Complexity counts: global and local perspectives on Indo-Aryan numeral systems
Chundra Cathcart
TL;DR
The study tackles the problem of extreme morphophonological irregularity in Indo-Aryan numeral systems by situating them within cross-linguistic numeral typology and quantifying their complexity with four metrics: $MDL$, $N$-gram surprisal, and two Linear Discriminative Learning (LDL) tasks (production and comprehension). Using UniNum and SAND datasets, it demonstrates that South Asia—especially Indo-Aryan languages—exhibits unusually high numeral-system complexity, though certain IA vigesimal varieties show reduced complexity and the historical drivers remain unclear. A key finding is that, despite high overall complexity, IA numerals still adhere to general communicative-efficiency pressures, with complexity gradually decreasing as cardinality increases and higher-frequency forms becoming relatively easier to produce and classify. The paper argues for incorporating integrative complexity into cross-linguistic analyses of numeral systems and outlines future directions, including psycholinguistic experiments and richer historical modeling, to understand the persistence and evolution of IA numeral complexity and its interaction with broader communicative pressures.
Abstract
The numeral systems of Indo-Aryan languages such as Hindi, Gujarati, and Bengali are highly unusual in that unlike most numeral systems (e.g., those of English, Chinese, etc.), forms referring to 1--99 are highly non-transparent and are cannot be constructed using straightforward rules. As an example, Hindi/Urdu *ikyānve* `91' is not decomposable into the composite elements *ek* `one' and *nave* `ninety' in the way that its English counterpart is.
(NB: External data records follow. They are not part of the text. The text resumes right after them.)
compound	space group	system	functional	result
Co1 Cu1 Ge1 Ir1	No. 216	-	r2SCAN	interband contribution to ε_2 at 0.5 eV 38; interband contribution to ε_2 at 0.75 eV 61; interband contribution to ε_2 at 1 eV 60; interband contribution to ε_2 at 1.25 eV 33; interband contribution to ε_2 at 1.5 eV 22; interband contribution to ε_2 at 2 eV 15
Cr3 Mn3 O8	No. 12	-	r2SCAN+U	elastic stiffness constant C44 55.2 GPa; elastic stiffness constant C55 61.1 GPa; elastic stiffness constant C66 55.7 GPa; elastic stiffness constant C15 -18.5 GPa; elastic stiffness constant C25 16.6 GPa; elastic stiffness constant C35 0.2 GPa
Al2 Ba1 Sb2	No. 166	-	r2SCAN+rVV10	reflectivity (450 nm) 46 %; reflectivity (550 nm) 42 %; reflectivity (633 nm) 40 %; reflectivity (650 nm) 40 %
Bi2 Cu1 O6 Ti1	No. 14	-	r2SCAN+U	average spin moment per Cu atom including induced moments 1 μB
C₁₅H₁₄O₅S	No. 2	-	r2SCAN+rVV10	atomic volume 9.6 Å3/atom
Ag6 O8 S1 Si1	No. 141	-	r2SCAN + spin-orbit coupling	SOC-induced valence-band spin splitting 0.00 meV; VB spin-splitting coefficient α 0.00 eV Å; conduction-band spin splitting 0.00 meV; spin-splitting coefficient α for conduction electrons 0.00 eV Å
HfRhIrAl	I-4m2	-	r2SCAN	unscreened free-electron (Drude) plasma energy 4.97 eV; minimum Drude plasma frequency over polarization directions 1.28 eV; lowest plasmon energy 18.43 eV; opaque-surface solar absorptance α_sol 44 %; daylight transmission at 10 nm thickness 24 %; hyperbolic window width 1.34 eV
NiPd3As8	R-3	-	r2SCAN	ΔH_f -0.32 eV atom⁻¹
Al4 Pd2 Zn1	No. 123	-	r2SCAN	unscreened free-electron (Drude) plasma energy 6.84 eV; minimum Drude plasma frequency over polarization directions 6.66 eV; lowest plasmon energy 16.59 eV; opaque-surface solar absorptance α_sol 34 %; daylight transmission at 10 nm thickness 23 %; hyperbolic window width 0.00 eV
Ag1 La1 Te2	No. 113	-	r2SCAN+rVV10	principal EFG component V_zz at the Ag site 4.68 ×10²¹ V/m²; EFG asymmetry parameter η at the Ag site 0.00; principal EFG component V_zz at the La site -3.94 ×10²¹ V/m²; EFG asymmetry parameter η at the La site 0.93; magnitude of C_Q(La) 19.6 MHz; highest nuclear quadrupole resonance frequency of lanthanum 3.81 MHz
Cr2 O8 Rb3 Tl1	No. 164	-	r2SCAN	atomic volume 19.0 Å3/atom
Al1 Mo3 V4	No. 123	-	r2SCAN	3d orbital population per V atom (occupied states) 3.9; barycentre of the filled part of the V 3d band referenced to the Fermi energy -1.71 eV; 4d orbital population per Mo atom (occupied states) 5.4; barycentre of the filled part of the Mo 4d band referenced to the Fermi energy -2.26 eV; 3p orbital population per Al atom (occupied states) 2.5; barycentre of the filled part of the Al 3p band referenced to the Fermi energy -2.90 eV
Ag1 K2 O12 P4	No. 9	-	r2SCAN	ΔH_f -2.16 eV atom⁻¹
Ca1 Ir1 Zr1	No. 129	-	r2SCAN	CIELAB lightness L* 70; CIELAB red-green coordinate a* 3; CIE b* 9; CIELAB chroma C* 10
Al2 Au4 La3	No. 12	-	r2SCAN	average QTAIM charge of La 1.56 e; average QTAIM charge of Au -1.79 e; average QTAIM charge of Al 1.25 e
Am1 Ge1 Ni2 P1	No. 107	-	r2SCAN	d_NN(Ni–P) 2.27 Å; d_NN(Ni–Ge) 2.36 Å; d_NN(Am–Ni) 3.07 Å
CaGeSi	P2/m	-	r2SCAN	atomic volume 23.1 Å3/atom
C₁₉H₂₀O₄	No. 1	-	r2SCAN	non-SOC r2SCAN band gap 4.09 eV
As2 Co1 Mg2 Rh1	No. 72	-	r2SCAN	d_NN(Co–As) 2.40 Å; d_NN(Rh–As) 2.57 Å; d_NN(Mg–As) 2.69 Å
C₁₂H₁₅ClN₄O₇	No. 2	-	r2SCAN+rVV10	theoretical energy band gap 1.57 eV
FeP5O15	P21/m	-	r2SCAN+U+rVV10	average QTAIM atomic volume of Fe 7.3 Å3; average QTAIM atomic volume of P 2.8 Å3; average QTAIM atomic volume of O 16.8 Å3
As4 Ca2 Ni3 Pd1	No. 115	-	r2SCAN	reflectance dip wavelength 440 nm; reflectance at the dip 29 %
Cr2 Mn1 S6 Tl3	No. 12	-	r2SCAN	magnetization M 0.83 μB/atom
In1 Ir1 Rh1 Zr1	No. 216	193Ir Mössbauer resonance	r2SCAN	δ(Ir) relative to metallic Ir 0.21 mm/s; Ir quadrupole splitting 0.00 mm/s
monoclinic telluric acid (H₆TeO₆)	-	-	r2SCAN+rVV10	atomic volume 9.2 Å3/atom
C3 Cl1 O3 Tc1	No. 217	-	r2SCAN+rVV10	3p orbital population per Cl atom (occupied states) 5.4; occupied Cl 3p band center relative to the valence band maximum -3.22 eV
Ba2 Ca1 O6 Ru1	No. 225	-	r2SCAN	DOS(E_F) 0.60 per eV per atom
Al1 Cu1 O8 P2 Rb1	No. 14	-	r2SCAN shifted to the HSE06 gap	n_∞ 1.61; high-frequency relative permittivity 2.60; RI at 589 nm 1.63; birefringence in the long-wavelength limit 0.033; Δn(589 nm) 0.038; constringence 50
Br2 Fr1 Rb1	No. 166	-	r2SCAN+rVV10	4p orbital population per Rb atom (occupied states) 6.0; occupied Rb 4p band center relative to the valence band maximum -8.70 eV; 4p orbital population per Br atom (occupied states) 5.8; occupied Br 4p band center relative to the valence band maximum -0.32 eV
Pt6Cu5In	P2/m	-	r2SCAN	DOS(E_F) 0.41 per eV per atom
F6 In2 Sc1	No. 2	-	r2SCAN	elastic stiffness constant C44 38.7 GPa; elastic stiffness constant C55 31.6 GPa; elastic stiffness constant C66 37.8 GPa; elastic stiffness constant C14 15.0 GPa; elastic stiffness constant C15 5.8 GPa; elastic stiffness constant C16 1.5 GPa
Cs1 H4 O5 Sb1	No. 2	-	r2SCAN	elastic stiffness constant C44 9.6 GPa; elastic stiffness constant C55 11.8 GPa; elastic stiffness constant C66 7.0 GPa; elastic stiffness constant C14 -0.5 GPa; elastic stiffness constant C15 0.3 GPa; elastic stiffness constant C16 1.8 GPa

Calculated properties

- MgLu3O (Pm-3m), +3% biaxial strain in the (111) plane, other dimensions held: r²SCAN density of electronic states g(E) within roughly 0.2 eV on either side of the Fermi level 0.544 states/eV per atom, E_strained − E_unstrained 22.11 meV per atom, average in-plane stress (tensile positive) 5.334 GPa
- ordered BaAl2Si1.5Sn0.5 (P-4m2): GGA-PBEsol calculated E_gap 0.0 eV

At the transition-state theory on ωB97M-V//r2SCAN+rVV10 level, the etch step (*Si)SiF3 → *SiF + SiF2(g) (SiF2 leaving; once the site has reacted with 2 F2) on Si(100)-(2×1), with one F on each dimer atom (1.18 nm² cell) (remark: r2SCAN+rVV10 missed its lab check on barriers; the products lie above the transition state) shows a log10 k for crossing the barrier at 25 °C (k in s⁻¹) of -22.4, a log10 k for crossing the barrier at 250 °C (k in s⁻¹) of -7.2 and a log10 k for crossing the barrier at 600 °C (k in s⁻¹) of 0.9. At the transition-state theory on r2SCAN+rVV10 level, the etch step (*NH)SiF3 + HF(g) + H2O(g) → *NH2 + H2O(g) + SiF4(g) (HF breaking the last Si-N back bond, with H2O as the proton's relay) on (101)-oriented α-cristobalite SiO<sub>2</sub> with 4.9 single surface silanol groups per square nanometer (1.63 nm² cell) (remark: this method missed its lab check on barriers; a lower path may exist) shows a log10 k (k in s⁻¹, reaction from the adsorbed state, 25 °C) of -0.7, a log10 k (k in s⁻¹, reaction from the adsorbed state, 250 °C) of 4.2 and a log10 k (k in s⁻¹, reaction from the adsorbed state, 600 °C) of 6.8. At the transition-state theory on r2SCAN+rVV10 level, the reaction PH2* → PH* + H* (decomposition of an adsorbed fragment; the group's H moves to a surface Si atom that is two bonds from its site, and its P atom bonds to a surface Ge atom that is two bonds from its site) at the two atoms of one dimer (Si-PH2 and Si-H) on otherwise uncovered Si<sub>0.5</sub>Ge<sub>0.5</sub>(001)-2×1, commensurate with the silicon lattice at −2.0% strain (2.36 nm² cell) (remark: this method missed its lab check on barriers; a state with two lone dangling bonds may have a lower, spin-polarized form; one random arrangement of the alloy; the reference surface relaxed to a lower form) shows a log10 k (k in s⁻¹) at 400 °C of 6.4, a log10 k (k in s⁻¹) at 600 °C of 7.8, a log10 k (k in s⁻¹) at 800 °C of 8.7 and a log10 k (k in s⁻¹) at 1000 °C of 9.4.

| crystal | symmetry | case | expt. | theory | remark | result |
|---|---|---|---|---|---|---|
| Zn2SiSe4 | I-42m, no. 121 | - | - | r2SCAN+rVV10 | - | volume 24 Å³/atom |
| BeZnS2(110) | I-42d, no. 122 | - | - | r2SCAN meta-GGA | - | surface energy 0.6 J/m2 |
| UCrRbO6 | P2_1/c, no. 14 | - | volume = 16.04 Å³/atom (293 K, diffraction) | r2SCAN+U | - | volume 16 Å³/atom |
| Fe4CaAs3 | Pnma, no. 62 | - | - | r2SCAN meta-GGA | - | bulk modulus 74 GPa |
| Mo3Zn2O8 | P6_3mc, no. 186 | - | band gap = 1.55 eV (single crystal, photoelectrochemical photocurrent spectrum) | HSE06 hybrid DFT | - | calculated band gap 2.9 eV |
| Sr3Mg8Sc(PO4)8 | P3 | (01-11) surface | - | r2SCAN meta-GGA | - | surface energy 0.7 J/m2 |
| Ga18MgCa17Se18S27 | P3m1, no. 156 | - | - | vdW-DF-cx | - | density 3.66 g/cm³; energy above competing phases 34 meV/atom |
| Fe3Zn4 | P63/m | - | - | r2SCAN meta-GGA | - | energy of formation 0.0 eV/atom |
| CuSrP | P6_3/mmc, no. 194 | elements: metals | - | r2SCAN meta-GGA | another defect is cheaper | energy of the cheapest swap of two unlike atoms 5.06 eV |
| MgCl4 | R-3m, no. 166 | - | - | r2SCAN+rVV10 | - | net moment 0.0 μB/atom |
| Tl2Zr6O | Fm-3m, no. 225 | - | - | the study of doping limits (r2SCAN, against HSE06's band edges) | - | n-type doping limit below the conduction-band bottom -0.45 eV; p-type doping limit above the valence-band top -0.18 eV |
| AlB2-type HfB2 | - | - | - | r2SCAN meta-GGA | - | net moment 0.0 μB/atom |
| Mo12IrSc7O48 | P1, no. 1 | - | - | HSE06 hybrid DFT | - | calculated least direct gap 3.22 eV |
| ZnNi3La3 | Cmcm, no. 63 | - | - | r2SCAN meta-GGA | - | density 7.43 g/cm³; energy above competing phases 0 meV/atom; cohesive energy 4.19 eV/atom; states at Fermi level 0.74 per eV per atom |
| AuKBr3 | Pm-3m, no. 221 | - | - | r2SCAN meta-GGA | - | net moment 0.0 μB/atom |
| sodalite-type Al6Ca4O13 | - | - | - | the study of doping limits (r2SCAN, against HSE06's band edges) | - | n-type doping limit below the conduction-band bottom -0.87 eV |
| Ga6Cu3Co(10-12) | P3m1, no. 156 | - | - | r2SCAN meta-GGA | - | adsorption energy of whole NH3 in r2SCAN -0.89 eV |
| KGdCO3F2 | Fddd, no. 70 | - | - | r2SCAN meta-GGA | - | density 4.59 g/cm³; energy above competing phases -7 meV/atom; cohesive energy 5.78 eV/atom |
| AlCdSbS | R3m, no. 160 | - | - | r2SCAN+rVV10 | - | density 4.51 g/cm³; energy above competing phases 36 meV/atom; cohesive energy 3.29 eV/atom |
| ScRh3Ga2 | Cmmm | (100) surface | - | r2SCAN meta-GGA | - | surface energy 1.8 J/m2 |
| Ga2Sr5As6 | Pbam, no. 55 | - | - | HSE06 hybrid DFT | - | calculated least direct gap 0.53 eV; calculated band gap with spin-orbit coupling 0.52 eV |
| monoclinic Cu2GeS3 | Cc | - | - | a search for surface states (r2SCAN) | - | calculated reach of empty surface states into the gap 0.00 eV; calculated reach of filled surface states into the gap 0.00 eV; calculated part of the gap that surface states fill 0.00 eV |
| Mg4Rh5In | P4/mmm | - | - | r2SCAN meta-GGA | - | volume 15 Å³/atom |
| Sc5Ge4(010) | Pnma, no. 62 | - | - | r2SCAN meta-GGA | - | adsorption energy of whole CH4 in r2SCAN -0.11 eV |
| TiNi2O4 | Fd-3m, no. 227 | - | - | r2SCAN, quasi-harmonic to first order | - | mean linear thermal expansion at 300 K by r2SCAN 6.3 10⁻⁶/K; mean linear thermal expansion from 300 to 1000 K by r2SCAN 7.7 10⁻⁶/K; mean Grüneisen parameter at 300 K by r2SCAN 1.19; thermal pressure coefficient at 300 K by r2SCAN 3.67 MPa/K |
| La4Pd3Sn | Pmm2 | interstitial Si | - | r2SCAN meta-GGA | with one Pd atom pushed out of its site, with the framework broken | binding energy of one added Si atom 0.48 eV |
| Ag2Ga2TeSe3 | C2 | - | - | r2SCAN meta-GGA | - | bulk modulus 54 GPa |
| Al2Ca2O5 | Ima2, no. 46 | - | - | r2SCAN+rVV10 | or more | hole mass in the heaviest direction 50 mₑ |
| Ca2Pt2Zn | Immm | - | - | r2SCAN meta-GGA | - | shear modulus 37 GPa; Young's modulus 98 GPa |
| In2TeSe2 | I4_1md, no. 109 | carriers: electrons | - | HSE06 hybrid DFT | - | least vertical distance from the electrons' band to the next, near its edge, in HSE06, up to 5 eV 0.49 eV |
| TiAg3La2Ca3F18 | P1, no. 1 | - | - | r2SCAN meta-GGA | - | density 5.24 g/cm³; energy above competing phases 107 meV/atom; cohesive energy 5.12 eV/atom |
| Al6MoZr | P4/mmm, no. 123 | - | - | r2SCAN+rVV10 | - | volume 16 Å³/atom |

When trigonal ScYCe2O6 [P3m1, trigonal] is calculated with DFT (PBEsol), the volume per atom is 13.5 Å^3/atom.

When rhombohedral GaCuPCl [R3m, rhombohedral] (+4.5% strain along [0001], no Poisson relaxation) is calculated with PET-MAD-S 1.6 (machine-learned potential), the frequency of the lowest Γ-point optical mode (negative values denote imaginary frequencies) is 34.92 cm^-1.

When cubic Mg3CTe [Pm-3m, cubic] ((001) biaxial strain, ε = +1.2%) is calculated with GW (G0W0@PBE), the theoretical minimum direct band gap is 1.103 eV.

In experiments on Tl3AsS3 (R3m), the volume is 26.41 Å³/atom (diffraction). We ran MACE-MPA-0 (machine-learned potential) on Tl3AsS3 [R3m] and found that its volume per atom is 28.7 Å^3/atom.

When orthorhombic TiZrMgO5 [Amm2, orthorhombic] (+1.5% shear deformation between [100] and [010]) is calculated with CHGNet 0.3.0 (machine-learned potential), the strain-induced change in total energy is 0.500 meV per atom and the shear stress is 0.829 GPa.

When hexagonal Co3Ti10Sb3 [P-62m, hexagonal] is calculated with DFT (PBE), the theoretical band gap on the k-point mesh, which may exceed the true gap (0 if below 0.1 eV) is 0.00 eV.

We ran DFT (PBE) on monoclinic Ta2HfC3 [C2/m, monoclinic] (-1.5% uniaxial strain parallel to [010]) and found that its distance from Hf to its farthest first-shell neighbor is 2.288 angstrom and its mean ε_trans is 0.345 %.

When beta-tin(IV) nitride [P63/m, hexagonal] ((0001) biaxial strain, ε = +2%) is calculated with PET-MAD-S 1.6 (machine-learned potential), the frequency of the lowest Γ-point optical mode (negative values denote imaginary frequencies) is 59.45 cm^-1.

We ran PET-MAD-S 1.6 (machine-learned potential) on trigonal GaAlZr10Sb6 [P-31m, trigonal] and found that its bulk elastic modulus is 102 GPa.

We ran DFT (PBE) on trigonal SnSi5C6 [P3m1, trigonal] and found that its hole effective mass mh* harmonically averaged over directions is 0.615 m₀.

We ran DFT (PBE) on orthorhombic ordered W0.2Mo0.8 [Fmmm, orthorhombic] (+2% biaxial strain in (001), no Poisson relaxation) and found that its near-Fermi-level density of states (DOS, window half-width ≈ 0.2 eV) is 0.617 states/eV per atom, its strain-induced change in total energy is 22.36 meV per atom and its average in-plane stress (tensile positive) is 11.13 GPa.

Experimentally, KBSi2O6 (P212121) at ambient pressure has a volume of 12.23 Å³/atom (diffraction). When lisitsynite (KBSi2O6) (under 4.5 GPa) is calculated with r2SCAN meta-GGA, the volume per atom is 11.5 Å^3/atom.

Experimentally, Ti (P63/mmc) has a Debye temperature of 415 K (α, A3). When alpha-Ti [P63/mmc] is calculated with MEAM (force field), the Debye temperature ΘD from the average sound velocity is 387.8 K.

When MgO (Fm-3m) is measured, the band gap is 7.8 eV (direct). We ran r2SCAN meta-GGA on SOD-magnesia and found that its theoretical band-gap energy is 3.38 eV.

We ran DFT (PBE) on ZrHf3O8 [Pmmm] and found that its theoretical minimum direct band gap is 3.710 eV.

We ran DFT-LDA on 1T-TiLiSe2 and found that its theoretical band-gap energy is 0.00 eV.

This paper situates Indo-Aryan languages within the typology of cross-linguistic numeral systems, and explores the linguistic and non-linguistic factors that may be responsible for the persistence of complex systems in these languages. Using cross-linguistic data from multiple databases, we develop and employ a number of cross-linguistically applicable metrics to quantifies the complexity of languages' numeral systems, and demonstrate that Indo-Aryan languages have decisively more complex numeral systems than the world's languages as a whole, though individual Indo-Aryan languages differ from each other in terms of the complexity of the patterns they display. We investigate the factors (e.g., religion, geographic isolation, etc.) that underlie complexity in numeral systems, with a focus on South Asia, in an attempt to develop an account of why complex numeral systems developed and persisted in certain Indo-Aryan languages but not elsewhere. Finally, we demonstrate that Indo-Aryan numeral systems adhere to certain general pressures toward efficient communication found cross-linguistically, despite their high complexity. We call for this somewhat overlooked dimension of complexity to be taken seriously when discussing general variation in cross-linguistic numeral systems.